■ **Exercise passage**
▼
Supreme Court of Arizona

July 11, 2018

State of Arizona, Appellee,
v.
Francisco Miguel Urrea, Appellant.

          Appeal from the Superior Court in Pinal County The Honorable Dwight P. Callahan, Judge Pro Tempore No. CR201402545

         Opinion of the Court of Appeals, Division Two 242 Ariz. 518 (App. 2017)

          Mark Brnovich, Arizona Attorney General, Dominic E. Draye, Solicitor General, Joseph T. Maziarz, Chief Counsel, Phoenix, Amy Pignatella Cain (argued), Assistant Attorney General, Criminal Appeals Section, Tucson, Attorneys for State of Arizona

          Rafael F. Gallego (argued), Gallego Law Firm, P.C., Tucson, Attorney for Francisco Miguel Urrea

          Amy Kalman, Brian Thredgold, Arizona Attorneys for Criminal Justice, Phoenix; Jared G. Keenan (argued), Kathleen E. Brody, American Civil Liberties Union Foundation of Arizona, Phoenix, Attorneys for Amici Curiae

          JUSTICE BOLICK authored the opinion of the Court, in which CHIEF JUSTICE BALES, VICE CHIEF JUSTICE BRUTINEL, and JUSTICES PELANDER, TIMMER, GOULD, and LOPEZ joined.
▲
According to the court opinion header in State of Arizona v. Francisco Miguel Urrea, which justice authored the opinion of the Court?

■ **Extracted records**
▼
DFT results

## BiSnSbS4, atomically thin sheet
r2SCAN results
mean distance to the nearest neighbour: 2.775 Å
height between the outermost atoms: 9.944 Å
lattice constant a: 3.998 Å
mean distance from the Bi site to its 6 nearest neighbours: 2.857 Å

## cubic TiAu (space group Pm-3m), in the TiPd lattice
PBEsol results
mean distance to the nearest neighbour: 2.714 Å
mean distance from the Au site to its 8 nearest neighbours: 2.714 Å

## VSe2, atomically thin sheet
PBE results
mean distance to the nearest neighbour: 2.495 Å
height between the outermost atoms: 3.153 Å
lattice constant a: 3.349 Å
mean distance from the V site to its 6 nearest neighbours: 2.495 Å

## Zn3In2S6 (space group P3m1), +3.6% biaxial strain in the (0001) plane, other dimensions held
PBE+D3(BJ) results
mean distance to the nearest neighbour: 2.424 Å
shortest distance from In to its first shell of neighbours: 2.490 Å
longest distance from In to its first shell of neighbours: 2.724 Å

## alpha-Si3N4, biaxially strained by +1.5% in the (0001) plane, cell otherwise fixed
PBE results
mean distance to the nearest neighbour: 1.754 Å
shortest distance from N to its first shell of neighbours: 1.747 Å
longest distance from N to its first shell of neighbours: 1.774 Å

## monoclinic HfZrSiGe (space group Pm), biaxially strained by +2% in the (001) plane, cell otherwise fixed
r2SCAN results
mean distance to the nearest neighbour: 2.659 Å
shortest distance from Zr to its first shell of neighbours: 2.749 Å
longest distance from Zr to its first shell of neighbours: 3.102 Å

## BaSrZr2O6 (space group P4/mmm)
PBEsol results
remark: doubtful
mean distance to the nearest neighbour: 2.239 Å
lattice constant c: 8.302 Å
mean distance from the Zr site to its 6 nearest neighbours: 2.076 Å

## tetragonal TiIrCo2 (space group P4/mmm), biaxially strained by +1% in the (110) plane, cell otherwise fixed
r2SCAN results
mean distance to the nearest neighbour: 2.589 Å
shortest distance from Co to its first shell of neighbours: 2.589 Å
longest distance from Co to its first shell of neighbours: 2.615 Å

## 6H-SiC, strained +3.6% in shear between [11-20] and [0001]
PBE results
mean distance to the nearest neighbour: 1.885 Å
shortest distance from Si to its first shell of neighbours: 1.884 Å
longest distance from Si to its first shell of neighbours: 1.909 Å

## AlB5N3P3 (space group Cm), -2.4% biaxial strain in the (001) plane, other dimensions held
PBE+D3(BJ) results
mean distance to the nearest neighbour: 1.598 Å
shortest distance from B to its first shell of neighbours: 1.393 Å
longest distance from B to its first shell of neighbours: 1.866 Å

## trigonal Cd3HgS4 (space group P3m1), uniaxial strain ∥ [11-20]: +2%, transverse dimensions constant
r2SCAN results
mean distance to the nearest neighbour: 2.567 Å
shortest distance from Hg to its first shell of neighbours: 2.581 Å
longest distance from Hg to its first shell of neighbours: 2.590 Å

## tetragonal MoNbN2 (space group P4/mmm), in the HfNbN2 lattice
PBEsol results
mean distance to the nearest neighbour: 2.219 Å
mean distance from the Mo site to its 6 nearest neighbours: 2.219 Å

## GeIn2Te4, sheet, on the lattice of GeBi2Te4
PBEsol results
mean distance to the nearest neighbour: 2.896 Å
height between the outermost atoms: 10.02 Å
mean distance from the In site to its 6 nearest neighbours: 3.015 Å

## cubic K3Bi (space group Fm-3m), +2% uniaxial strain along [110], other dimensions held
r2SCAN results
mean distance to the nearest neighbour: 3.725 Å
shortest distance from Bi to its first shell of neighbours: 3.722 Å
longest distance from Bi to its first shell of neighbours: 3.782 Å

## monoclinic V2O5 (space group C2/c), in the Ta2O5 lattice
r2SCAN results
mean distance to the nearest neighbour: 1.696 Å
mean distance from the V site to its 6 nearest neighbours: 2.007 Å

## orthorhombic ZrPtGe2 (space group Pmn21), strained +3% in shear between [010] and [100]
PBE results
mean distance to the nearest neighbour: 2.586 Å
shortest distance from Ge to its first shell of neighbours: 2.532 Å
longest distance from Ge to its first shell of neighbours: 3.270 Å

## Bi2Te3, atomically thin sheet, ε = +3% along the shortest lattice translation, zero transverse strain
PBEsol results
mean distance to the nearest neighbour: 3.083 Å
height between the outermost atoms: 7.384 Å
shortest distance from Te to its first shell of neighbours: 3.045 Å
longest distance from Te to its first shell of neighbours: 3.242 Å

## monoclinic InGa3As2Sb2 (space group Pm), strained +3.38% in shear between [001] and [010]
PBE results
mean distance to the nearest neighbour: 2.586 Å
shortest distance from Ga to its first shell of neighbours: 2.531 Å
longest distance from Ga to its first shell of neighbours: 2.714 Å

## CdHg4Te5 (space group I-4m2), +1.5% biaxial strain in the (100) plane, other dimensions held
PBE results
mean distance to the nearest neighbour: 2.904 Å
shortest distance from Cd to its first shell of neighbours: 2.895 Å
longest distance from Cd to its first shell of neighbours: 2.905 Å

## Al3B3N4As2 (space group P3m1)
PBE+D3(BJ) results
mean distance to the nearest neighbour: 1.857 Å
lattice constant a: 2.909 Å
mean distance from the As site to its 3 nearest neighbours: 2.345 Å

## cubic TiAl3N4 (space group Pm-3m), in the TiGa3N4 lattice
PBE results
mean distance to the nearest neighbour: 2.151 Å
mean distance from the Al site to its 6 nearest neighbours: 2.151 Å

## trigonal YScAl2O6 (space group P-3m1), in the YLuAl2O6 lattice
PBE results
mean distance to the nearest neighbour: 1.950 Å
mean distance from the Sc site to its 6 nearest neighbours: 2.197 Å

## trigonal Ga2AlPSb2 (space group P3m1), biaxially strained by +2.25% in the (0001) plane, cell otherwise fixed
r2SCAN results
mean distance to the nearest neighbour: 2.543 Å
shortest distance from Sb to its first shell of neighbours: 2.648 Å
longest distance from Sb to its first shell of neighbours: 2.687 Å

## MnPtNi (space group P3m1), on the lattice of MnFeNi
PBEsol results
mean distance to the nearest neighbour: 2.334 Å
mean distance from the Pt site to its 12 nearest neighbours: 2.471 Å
▲
■ **Answer to this problem**
Justice Bolick